Jasper Wall (who was Canadian by birth) began his career in Radio Astronomy in Toronto with Alan Yen. This included building a 320-MHz receiver, and carrying out absolute background measurements using a pyramidal horn. He subsequently chose Australia to continue his research, working on a receiver for Parkes Radio Telescope at CSIRO where he and John Bolton began a sky survey at hitherto unprecedented high frequency of 2.7 GHz. Wall’s survey discovered the extensive ‘flat-spectrum’ quasar population, the key to the relativistic beaming model of radio sources. His research at Parkes lasted over eight years and the statistical results of this work strongly favoured a “Big Bang” universe rather than the “Steady State” preferred by John Bolton, Fred Hoyle and Tommy Gold.
Wall was also part of the team which in 1969 brought the Apollo 11 moon landing via the Parkes Radio Telescope to an estimated 650 million TV viewers world wide. In 1974-1978 he was a member of Martin Ryle’s group at the MRAO Cambridge UK, continuing his research in active galaxy systems at both radio and optical wavelengths, plus submm and X-ray observations. He taught statistics to astronomy students at Cambridge, leading to his 2003 book with co-author Charles Jenkins, Practical Statistics for Astronomers.
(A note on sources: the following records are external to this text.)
Estimates, from a fitted model

Table. ML-estimated forbidden gap [electronvolts].
Li0.9Na2.1AlP2 = 2.19
Al1.76Fe0.24O3 = 3.96
Bi2Te1.62Se1.38 = 0.22
LaAsZn2O6 = 4.05
CdY2Se2S6 = 2.06
Pb0.9Cu0.1Se (Fm-3m) = 0.40
I0.92Cl0.08 = 1.26
NaK2N = 1.02
Tl2Na2SiO6 = 2.81
Sn0.94Sr0.06Te = 0.29
CuTi1.13Sn0.87S4 = 0.52
Rb0.9Cs0.1MnF3 = 7.32
SbTeIn = 0.72
AgZnLuNa2Se4 = 2.04
K0.92Na0.08CrS2 = 1.73
Mg0.5Cu0.5O = 1.68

Later on in his career, he became more involved in science administration. Joining the Royal Greenwich Observatory in 1979 as Head of Astrophysics and Astrometry Division, he continued research in optical and radio astronomy. In 1986 he became Director of the Isaac Newton Group of Telescopes on La Palma for four years, and then Director of the Royal Greenwich Observatory from 1995 until its closure in 1998. He was a Professor at Oxford University from 1998 to 2002, after which he retired, returned to Canada and took up an emeritus position at the University of British Columbia, where he continued to teach and supervise students.